Jesus could have said, “Blessed are those who embody the word of God and who bear it into the world,” for that is what is what Mary does when she says “Yes” to becoming the mother of Jesus. This is what the gospel calls us to be and do. The “Word” is not a collection of cerebral beliefs, something to be received and believed in our heads. The Word of God is to be embodied in our humanity, in our lives, in our relationships, in our experiences, and in our commitments. God longs for the Word to be embodied in our human lives, a living presence in our lives, the word written on our hearts rather than on tablets of stone. The season of Advent is the time given us by the Church to prepare our hearts for this, so that our lives and hearts will be the stable where the Word of God it to be born; so that by God’s grace, we become another Mary, another human body in which the Word becomes flesh and is lived in a real human life.
One of the ways that the church has helped us understand this is to use our bodies in our prayer. Christian worship invites us to use our bodies. Some people choose to make a sign of the cross in worship. We have records as old as the 2nd century showing that Christians have made the sign of the cross, usually when receiving a blessing or when we want to acknowledge that we are in the presence of God. The sign of the cross is a physical way of saying that we belong to Christ. Some people also choose to make three signs of the cross when the gospel reading is announced: one on the forehead, one on the lips and one on the heart. The three crosses are a physical way of saying, “May Christ be in my thinking and in my speaking and in my heart.” Some people choose to bow as well; to bow before the altar to acknowledge that the table is central in our worship because that is where bread and wine become for us the body and blood of Christ. There may be bows to acknowledge the holiness of Christ, and in the creed some people choose to bow at the words “he came down from heaven and was incarnate of the Holy Spirit and the Virgin Mary” to acknowledge the Word-made-flesh. Bishop Victoria has introduced the act of prostration at ordinations, where the candidate to be ordained lies prostrate on the ground to indicate their solidarity with Christ’s costly laying down of his life for the world on the cross. It is a reminder to us all that our wills need to be broken and shaped to the purposes of God. And then there is the sign of peace, which involves physical touch. And finally, the central act of Christian prayer is the Eucharist in which Christ nourishes our bodies through bread and wine. All these physical actions in prayer are given to us to help us express our faith in bodily form, because Christianity is a faith practiced in real bodies and in real human lives.
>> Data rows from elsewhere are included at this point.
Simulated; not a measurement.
{"formula": "AgPS2", "space_group": "C2/c", "property": "infrared spectrum", "method": {"name": "r²SCAN, from the harmonic vibrations at Γ and the Born charges", "program": "dft", "known_error": "In our tests of r²SCAN on 200 measured infrared and Raman lines of 41 crystals, half of the frequencies were within 1.6% and nine in ten within 7%, soft ones worst, but no intensity was compared with a measurement."}, "notes": ["By symmetry, the optical modes are 10Ag + 11Bg, seen in Raman spectra alone; and 12Au + 12Bu, seen in infrared spectra alone.", "Only a few kinds of bond are examined in naming a mode's motion, so it may also stretch others.", "The lines are at their harmonic, transverse frequencies. Stability away from Γ wasn't calculated. Intensities are areas, averaged over directions and for a mole of the formula as it's written. A relative one has the largest as 100, and is null where symmetry forbids the line. Brackets give the direction of the field that is absorbed. Only the main shares of the kinetic energy are given.", "The remaining notes are on the crystal's structure and ground state.", "r²SCAN puts Cu's and Ag's filled d levels too high, so such a compound's gap is typically 0.6 to 1.1 eV too narrow, and can close."], "values": {"infrared_active_lines": 24, "strongest_line_cm-1": 385, "its_intensity_km_per_mol": 290, "total_intensity_km_per_mol": 867, "highest_polar_longitudinal_frequency_cm-1": 500, "lines": [{"frequency_cm-1": 26, "symmetry": "Bu (⊥ b)", "relative_intensity": 0, "raman_active": false, "kinetic_energy": "Ag 92%"}, {"frequency_cm-1": 34, "symmetry": "Ag", "relative_intensity": null, "raman_active": true, "kinetic_energy": "Ag 72%, S 19%"}, {"frequency_cm-1": 38, "symmetry": "Au (∥ b)", "relative_intensity": 0, "raman_active": false, "kinetic_energy": "Ag 95%"}, {"frequency_cm-1": 40, "symmetry": "Bg", "relative_intensity": null, "raman_active": true, "kinetic_energy": "Ag 62%, S 28%"}, {"frequency_cm-1": 43, "symmetry": "Au (∥ b)", "relative_intensity": 0, "raman_active": false, "kinetic_energy": "Ag 92%"}, {"frequency_cm-1": 45, "symmetry": "Bg", "relative_intensity": null, "raman_active": true, "kinetic_energy": "Ag 91%"}, {"frequency_cm-1": 48, "symmetry": "Bu (⊥ b)", "relative_intensity": 1, "raman_active": false, "kinetic_energy": "Ag 88%"}, {"frequency_cm-1": 57, "symmetry": "Au (∥ b)", "relative_intensity": 2, "raman_active": false, "kinetic_energy": "Ag 69%, S 22%"}, {"frequency_cm-1": 60, "symmetry": "Bu (⊥ b)", "relative_intensity": 1, "raman_active": false, "kinetic_energy": "Ag 71%, S 17%"}, {"frequency_cm-1": 72, "symmetry": "Bg", "relative_intensity": null, "raman_active": true, "kinetic_energy": "S 54%, P 43%"}, {"frequency_cm-1": 74, "symmetry": "Ag", "relative_intensity": null, "raman_active": true, "kinetic_energy": "S 48%, P 33%, Ag 18%"}, {"frequency_cm-1": 79, "symmetry": "Bu (⊥ b)", "relative_intensity": 2, "raman_active": false, "kinetic_energy": "Ag 55%, S 29%, P 16%"}, {"frequency_cm-1": 103, "symmetry": "Au (∥ b)", "relative_intensity": 1, "raman_active": false, "kinetic_energy": "Ag 46%, S 37%, P 17%"}, {"frequency_cm-1": 109, "symmetry": "Bg", "relative_intensity": null, "raman_active": true, "kinetic_energy": "S 58%, P 25%, Ag 16%"}, {"frequency_cm-1": 120, "symmetry": "Bu (⊥ b)", "relative_intensity": 3, "raman_active": false, "kinetic_energy": "S 54%, Ag 30%, P 17%"}, {"frequency_cm-1": 138, "symmetry": "Ag", "relative_intensity": null, "raman_active": true, "kinetic_energy": "S 63%, P 28%"}, {"frequency_cm-1": 140, "symmetry": "Au (∥ b)", "relative_intensity": 2, "raman_active": false, "kinetic_energy": "S 55%, P 30%"}, {"frequency_cm-1": 168, "symmetry": "Bg", "relative_intensity": null, "raman_active": true, "kinetic_energy": "S 76%, Ag 22%"}, {"frequency_cm-1": 171, "symmetry": "Ag", "relative_intensity": null, "raman_active": true, "kinetic_energy": "S 71%, P 29%"}, {"frequency_cm-1": 175, "symmetry": "Au (∥ b)", "relative_intensity": 0, "raman_active": false, "kinetic_energy": "S 64%, P 34%"}, {"frequency_cm-1": 184, "symmetry": "Ag", "relative_intensity": null, "raman_active": true, "kinetic_energy": "S 78%, P 21%"}, {"frequency_cm-1": 186, "symmetry": "Bu (⊥ b)", "relative_intensity": 7, "raman_active": false, "kinetic_energy": "S 68%, Ag 26%"}, {"frequency_cm-1": 197, "symmetry": "Au (∥ b)", "relative_intensity": 2, "raman_active": false, "kinetic_energy": "S 83%"}, {"frequency_cm-1": 210, "symmetry": "Bg", "relative_intensity": null, "raman_active": true, "kinetic_energy": "S 72%, P 25%"}, {"frequency_cm-1": 223, "symmetry": "Bu (⊥ b)", "relative_intensity": 0, "raman_active": false, "kinetic_energy": "S 62%, P 35%"}, {"frequency_cm-1": 223, "symmetry": "Bg", "relative_intensity": null, "raman_active": true, "kinetic_energy": "S 79%, P 20%"}, {"frequency_cm-1": 230, "symmetry": "Bu (⊥ b)", "relative_intensity": 3, "raman_active": false, "kinetic_energy": "S 76%"}, {"frequency_cm-1": 251, "symmetry": "Ag", "relative_intensity": null, "raman_active": true, "kinetic_energy": "S 76%, P 24%"}, {"frequency_cm-1": 258, "symmetry": "Au (∥ b)", "relative_intensity": 0, "raman_active": false, "kinetic_energy": "S 65%, P 30%"}, {"frequency_cm-1": 299, "symmetry": "Ag", "relative_intensity": null, "raman_active": true, "kinetic_energy": "S 88%"}, {"frequency_cm-1": 313, "symmetry": "Bg", "relative_intensity": null, "raman_active": true, "kinetic_energy": "S 89%"}, {"frequency_cm-1": 317, "symmetry": "Au (∥ b)", "relative_intensity": 0, "raman_active": false, "kinetic_energy": "S 78%, Ag 17%"}, {"frequency_cm-1": 328, "symmetry": "Bu (⊥ b)", "relative_intensity": 1, "raman_active": false, "kinetic_energy": "S 80%, Ag 15%"}, {"frequency_cm-1": 340, "symmetry": "Au (∥ b)", "relative_intensity": 78, "raman_active": false, "kinetic_energy": "S 56%, P 43%", "motion": "stretches P–S"}, {"frequency_cm-1": 341, "symmetry": "Ag", "relative_intensity": null, "raman_active": true, "kinetic_energy": "S 56%, P 44%", "motion": "stretches P–S"}, {"frequency_cm-1": 363, "symmetry": "Au (∥ b)", "relative_intensity": 0, "raman_active": false, "kinetic_energy": "S 52%, P 48%", "motion": "stretches P–S"}, {"frequency_cm-1": 363, "symmetry": "Ag", "relative_intensity": null, "raman_active": true, "kinetic_energy": "S 51%, P 49%", "motion": "stretches P–S"}, {"frequency_cm-1": 385, "symmetry": "Bu (⊥ b)", "relative_intensity": 100, "raman_active": false, "kinetic_energy": "P 54%, S 46%", "motion": "stretches P–S"}, {"frequency_cm-1": 397, "symmetry": "Bg", "relative_intensity": null, "raman_active": true, "kinetic_energy": "P 52%, S 48%", "motion": "stretches P–S"}, {"frequency_cm-1": 424, "symmetry": "Bu (⊥ b)", "relative_intensity": 9, "raman_active": false, "kinetic_energy": "P 53%, S 46%", "motion": "stretches P–S"}, {"frequency_cm-1": 430, "symmetry": "Bg", "relative_intensity": null, "raman_active": true, "kinetic_energy": "P 54%, S 46%", "motion": "stretches P–S"}, {"frequency_cm-1": 477, "symmetry": "Au (∥ b)", "relative_intensity": 10, "raman_active": false, "kinetic_energy": "P 53%, S 47%", "motion": "stretches P–S"}, {"frequency_cm-1": 478, "symmetry": "Ag", "relative_intensity": null, "raman_active": true, "kinetic_energy": "P 50%, S 50%", "motion": "stretches P–S"}, {"frequency_cm-1": 479, "symmetry": "Bu (⊥ b)", "relative_intensity": 73, "raman_active": false, "kinetic_energy": "P 58%, S 42%", "motion": "stretches P–S"}, {"frequency_cm-1": 486, "symmetry": "Bg", "relative_intensity": null, "raman_active": true, "kinetic_energy": "P 56%, S 44%", "motion": "stretches P–S"}]}, "structure": {"cell": {"a": 12.59, "b": 4.573, "c": 12.398, "beta": 90.08}, "sites": [["Ag", "4a", 0, 0, 0], ["Ag", "4e", 0, 0.3546, 0.25], ["P", "8f", 0.2238, 0.1403, 0.854], ["S", "8f", 0.0925, 0.3817, 0.9053], ["S", "8f", 0.1649, 0.0282, 0.1996]], "relaxed_in": "r²SCAN", "starting_structure": "a guess, made by putting other elements into another crystal's structure, and relaxing or resizing it with learned potentials"}, "ground_state": {"method": "r²SCAN", "program": "dft", "energy_above_hull_meV_per_atom": 80, "magnetic_order": "none"}, "notes_on_the_results": {"notes": ["The Born charges, as means over directions and each element's atoms, are 0.94 for Ag, 1.64 for P and −1.29 for S. A line's dipole needn't follow from the mean Born charges, since their principal values run from 0.58 to 1.34 for Ag, from 0.13 to 2.81 for P and from −2.62 to −0.32 for S.", "The remaining notes are on the crystal's structure and ground state.", "Another structure of this formula, one built by analogy with a form of AgAsS₂, in space group R-3, lies 12 meV per atom below the crystal."]}, "run_times": {"this_property": ["r²SCAN DFPT Γ-point phonons, permittivity and Born charges with their ground state (16 atoms, 48 k-points, further k-points of its own for the field's response): 43 s on 16 vCPUs (AMD EPYC)."]}}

17.4, "mean_absolute_difference_in_changes_between_members_as_percent_of_their_mean_size": 7.2}, "one-shot HSE06 against r²SCAN+rVV10": {"on_each_member's_sign": {"agree": 4, "disagree": 0}, "on_each_pair's_order": {"agree": 6, "disagree": 0}, "mean_difference": 0.333, "mean_absolute_difference_as_percent_of_the_mean_size": 27.5, "mean_absolute_difference_in_changes_between_members_as_percent_of_their_mean_size": 17.5}, "HSE06 against r²SCAN+rVV10": {"on_each_member's_sign": {"agree": 4, "disagree": 0}, "on_each_pair's_order": {"agree": 6, "disagree": 0}, "mean_difference": 0.323, "mean_absolute_difference_as_percent_of_the_mean_size": 26.6, "mean_absolute_difference_in_changes_between_members_as_percent_of_their_mean_size": 17.4}}}, {"quantity": "the mean surface stress, in N/m", "methods_and_checks": ["Single points, in VASP unless another code is named, on r²SCAN+rVV10 structures that the learned potential PET-MAD searched, at 0 K with static nuclei. One-shot HSE06 is HSE06's energy and levels on r²SCAN+rVV10's orbitals, without self-consistency. It hasn't been checked against measurements. A search with twice the effort, from another seed, found a lower form, by over 0.02 J/m², in 4 of 34 films with an ending or moved ions that keep their phase. The largest gain was 0.09 J/m², or 8% of their mean surface energy."], "members": [{"member": "n = 1", "r²SCAN+rVV10": 0.09}, {"member": "n = 2", "r²SCAN+rVV10": 0.31}, {"member": "n = 3", "note": "Some of its molecules are on no cation, and its levels depend on how those are turned, so they aren't compared.", "r²SCAN+rVV10": 0.26}, {"member": "n = 4", "note": "Some of its molecules are on no cation, and its levels depend on how those are turned, so they aren't compared.", "r²SCAN+rVV10": 0.45}]}]}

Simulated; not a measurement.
{"material": "I4/m Hf₅Te₄(110) on C2/m NbAs₂(20-1)", "family": "joints between two conductors", "design": {"substrate": "NbAs2", "film": "Hf5Te4", "fit": 1}, "method": "One abrupt interface between two stoichiometric slabs in vacuum, at 0 K, with the film strained to the substrate. Indices are on the axes of each space group's standard setting. Each crystal was relaxed beforehand in r²SCAN+rVV10 in VASP. The learned potential PET-MAD ranked its faces and endings, and with D3 chose the arrangement, and but for magnetic metals and some other magnets set the film's thinning and inner displacements and each slab's far face, which DFT holds as they are. r²SCAN+rVV10 in our DFT code (PAW, 480 eV, dipole correction) relaxed up to 6 Å on each side of the interface, and the same atoms of each slab alone, for up to three pairs of endings. The values are those of the pair with the highest work of separation less the cost of its two cuts, which is the potential's less what the bare slabs gain in DFT.", "check_against_measurements": {"summary": "The works were compared with published values for 30 pairs. The 6 pairs of solid elements, whose values rest on estimated surface energies, were 0.27 J/m² off (root mean square), but the 24 of a metal on a carbide, nitride or boride, mostly measured as liquid drops and then raised by 28% (the median by which the solid metals' calculated surface energies exceed their liquids' measured surface tensions), were 1.3 J/m² too high on average, and their differences hardly beat predicting none (1.15 against 1.26 J/m²). The work functions of 41 faces, nearly all of elements, were 0.31 eV off, and 0.11 eV too low on average. Works between other compounds, and the distance, are unchecked. About a fifth of the library was added after this comparison: most of its magnets, ordered alloys and semimetals, every crystal of over 24 atoms, and those with Pr, Nd or a noble gas.", "properties": {"work of separation": {"bar": "missed, with an error in a change of 1.18 J/m², against a bar of 0.45 and 1.44 for predicting no change", "least_change_taken_as_resolved": "1.45 J/m²"}, "contact potential": {"bar": "missed, with an error in a change of 0.41 eV, against a bar of 0.30 and 0.82 for predicting no change", "least_change_taken_as_resolved": "0.45 eV"}}}, "warnings": ["Nothing tests how far the two crystals would react in time, or whether this interface could be grown. Other faces, endings or oxygen contents can give very different values."], "caution": "Some of these results are doubtful; see the notes after them.", "substrate": {"formula": "NbAs2", "space_group": "C2/m", "lattice_lengths_A": [9.362, 3.405, 7.82], "face": "(20-1)", "cells_in_the_ending": 1, "outer_planes_before_relaxing": "As₂, Nb at 0.8 Å, Nb at 1.9 Å, As₂ at 2.6 Å", "on_the_relaxed_bare_face": "each element's outermost atom lies at a depth of 0.0 Å for As and 0.8 Å for Nb", "bare_work_function_eV": 5.08}, "film": {"formula": "Hf5Te4", "space_group": "I4/m", "lattice_lengths_A": [10.664, 10.664, 3.773], "face": "(110)", "cells_in_the_ending": 1, "outer_planes_before_relaxing": "HfTe, Te at 0.8 Å, Hf at 2.1 Å, Hf at 2.5 Å", "on_the_relaxed_bare_face": "each element's outermost atom lies at a depth of 0.0 Å for Te and 0.4 Å for Hf", "note": "The lattice lengths are the unstrained crystal's, and the bare levels the strained film's.", "bare_work_function_eV": 3.49}, "fit": "6 cells of Hf₅Te₄(110) on 7 of NbAs₂(20-1), with [001] along [1-52], in 163.5 Å² and 234 atoms; the film is strained by −0.4% and −3.9% in the plane and +1.8% along its normal", "values": {"work_of_separation_J_per_m2": 1.42, "shortest_distance_across_A": 2.59, "contact_potential_eV": -1.58}, "standard_errors": {}, "definitions": {"work_of_separation_J_per_m2": "The energy to part the interface into two relaxed slabs, with the film still strained.", "shortest_distance_across_A": "The shortest distance between an atom of the substrate and one of the film.", "contact_potential_eV": "The film's work function less the substrate's, on the bare faces that join."}, "search": ["the learned potential PET-MAD, with D3's dispersion, relaxed 32 placings, and has a work of separation of 1.66 J/m² for this one", "NbAs₂ ends, before relaxing and in one cell of its face, in As₂, Nb at 0.8 Å, Nb at 1.9 Å, As₂ at 2.6 Å", "Hf₅Te₄ ends, before relaxing and in one cell of its face, in HfTe, Te at 0.8 Å, Hf at 2.1 Å, Hf at 2.5 Å"], "other_endings": [], "bonding": "shortest distance across 2.59 Å (Hf–As, the film's atom first); contacts within 1.17 times their covalent radii and 0.7 Å of both atoms' shortest: Hf–As 6.7 per nm² at 2.59–3.25 Å, Te–As 1.8 per nm² at 2.93–2.97 Å, Hf–Nb 1.2 per nm² at 3.22–3.39 Å, Te–Nb 0.6 per nm² at 3.35 Å", "structure": {"cell_A": [[-8.511, 6.859, 0.0], [-6.809, -13.717, 0.0], [0.0, 0.0, 40.32]], "symbols": "As As Nb Nb As As As As Nb Nb As As As As Nb Nb As As As As Nb Nb As As As As Nb Nb As As As As Nb Nb As As As As Nb Nb As As As As Nb Nb As As As As Nb Nb As As As As Nb Nb As As As As Nb Nb As As As As Nb Nb As As As As Nb Nb As As As As Nb Nb As As As As Nb Nb As As As As Nb Nb As As As As Nb Nb As As As As Nb Nb As As As As Nb Nb As As As As Nb Nb As As As As Nb Nb As As Te Hf Te Hf Hf Hf Te Hf Te Te Hf Te Hf Hf Hf Te Hf Te Te Hf Te Hf Hf Hf Te Hf Te Te Hf Te Hf Hf Hf Te Hf Te Te Hf Te Hf Hf Hf Te Hf Te Te Hf Te Hf Hf Hf Te Hf Te Te Hf Te Hf Hf Hf Te Hf Te Te Hf Te Hf Hf Hf Te Hf Te Te Hf Te Hf Hf Hf Te Hf Te Te Hf Te Hf Hf Hf Te Hf Te Te Hf Te Hf Hf Hf Te Hf Te Te Hf Te Hf Hf Hf Te Hf Te", "substrate_atoms": 126, "positions_from_the_learned_potential_A": [[-11.91, -0.67, 6.57], [-11.91, -4.48, 6.77], [-10.21, -2.57, 7.37], [-11.91, -6.58, 8.45], [-10.21, -4.62, 9.03], [-11.91, -1.72, 9.28], [-10.21, -0.01, 11.16], [-10.21, -3.94, 11.38], [-11.92, -1.98, 11.98], [-10.21, -6.01, 13.08], [-11.92, -4.05, 13.68], [-10.22, -1.14, 13.89], [-10.25, -6.26, 15.81], [-11.95, -3.37, 16.05], [-10.22, -1.45, 16.59], [-11.94, -5.39, 17.76], [-10.2, -3.5, 18.52], [-11.92, -0.53, 18.51], [-8.51, -0.67, 6.57], [-8.51, -4.48, 6.77], [-6.81, -2.57, 7.37], [-8.51, -6.58, 8.45], [-6.81, -4.62, 9.03], [-8.51, -1.72, 9.28], [-6.81, -0.01, 11.16], [-6.81, -3.94, 11.38], [-8.51, -1.98, 11.98], [-6.81, -6.01, 13.08], [-8.51, -4.05, 13.68], [-6.8, -1.15, 13.88], [-6.84, -6.24, 15.79], [-8.52, -3.38, 16.0], [-6.76, -1.45, 16.57], [-8.53, -5.43, 17.69], [-6.88, -3.47, 18.46], [-8.44, -0.61, 18.38], [-1.7, -0.67, 6.57], [-10.21, 2.37, 6.77], [-8.51, 4.29, 7.37], [-10.21, 0.28, 8.45], [-8.51, 2.24, 9.03], [-1.7, -1.72, 9.28], [-8.51, 6.85, 11.16], [-8.51, 2.92, 11.38], [-1.7, -1.98, 11.98], [-8.51, 0.85, 13.08], [-10.21, 2.81, 13.68], [-8.51, 5.72, 13.89], [-8.5, 0.53, 15.75], [-10.19, 3.46, 16.06], [-8.53, 5.44, 16.58], [-10.18, 1.36, 17.66], [-8.52, 3.29, 18.25], [-1.62, -0.41, 18.61], [-5.1, -0.67, 6.57], [-5.1, -4.48, 6.77], [-3.4, -2.57, 7.37], [-5.11, -6.58, 8.45], [-3.4, -4.62, 9.03], [-5.1, -1.72, 9.28], [-3.4, -0.01, 11.16], [-3.4, -3.94, 11.38], [-5.11, -1.98, 11.98], [-3.4, -6.01, 13.08], [-5.11, -4.05, 13.68], [-3.4, -1.12, 13.91], [-3.4, -6.29, 15.78], [-5.08, -3.4, 16.03], [-3.36, -1.39, 16.64], [-5.12, -5.44, 17.71], [-3.37, -3.55, 18.18], [-5.08, -0.43, 18.44], [-13.62, -7.53, 6.57], [-6.8, 2.37, 6.77], [-11.92, -9.43, 7.37], [-6.81, 0.28, 8.45], [-5.11, 2.24, 9.03], [-6.81, 5.13, 9.28], [-11.92, -6.87, 11.16], [-5.11, 2.92, 11.38], [-6.81, 4.88, 11.98], [-5.11, 0.85, 13.08], [-6.81, 2.81, 13.68], [-11.91, -7.99, 13.91], [-5.09, 0.57, 15.76], [-6.81, 3.48, 16.03], [-11.94, -8.29, 16.64], [-6.8, 1.38, 17.62], [-5.07, 3.25, 18.61], [-13.69, -7.44, 18.5], [-10.21, -7.53, 6.57], [-3.4, 2.37, 6.77], [-8.51, -9.43, 7.37], [-3.4, 0.28, 8.45], [-8.51, -11.47, 9.03], [-10.21, -8.58, 9.28], [-8.51, -6.87, 11.16], [-8.51, -10.8, 11.38], [-10.21, -8.84, 11.98], [-1.7, 0.85, 13.08], [-10.21, -10.91, 13.68], [-8.52, -7.98, 13.89], [-1.69, 0.58, 15.77], [-10.22, -10.22, 16.01], [-8.52, -8.24, 16.59], [-3.4, 1.43, 17.65], [-8.52, -10.33, 18.26], [-10.27, -7.34, 18.42], [-6.81, -7.53, 6.57], [-6.8, -11.34, 6.77], [-5.11, -9.43, 7.37], [-6.81, -13.44, 8.45], [-13.62, -4.62, 9.03], [-6.81, -8.58, 9.28], [-5.11, -6.87, 11.16], [-13.62, -3.94, 11.38], [-6.81, -8.84, 11.98], [-13.62, -6.01, 13.08], [-6.81, -10.91, 13.68], [-5.11, -7.98, 13.9], [-13.6, -6.29, 15.8], [-6.81, -10.2, 15.99], [-5.14, -8.22, 16.6], [-6.81, -12.28, 17.66], [-13.62, -3.46, 18.24], [-6.87, -7.31, 18.54], [-9.73, -3.01, 33.75], [-13.19, -7.07, 33.34], [-13.25, -4.27, 33.02], [-11.6, -2.42, 31.6], [-12.05, -8.55,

The writer to the Hebrews reminds us that Jesus came into the world in a real human body. He came to do the Father’s will, so that the Word would become flesh. Isaiah says that when the Word of God is spoken it does not return empty but fulfils the purpose for which it is sent. But it can only do that by becoming embodied in a real human life. That is why our faith is physical and why Mary is so central in our faith. Mary is an archetype for all of us. The Word was enfleshed in her body. It is because of her faithfulness that Jesus had a body. God sends us the angel Gabriel and asks us to receive the Word. He is calling us to allow our hearts to be the place where the Spirit of God may conceive the Word in our bodies so that we too might bear Jesus in live and present Christ to the world.
At the heart of the Christian faith is a woman who said, “Let it be with me according to your word.” Indeed, may that be our prayer to God. May our prayer be, “May your will be done in the body you have given me.”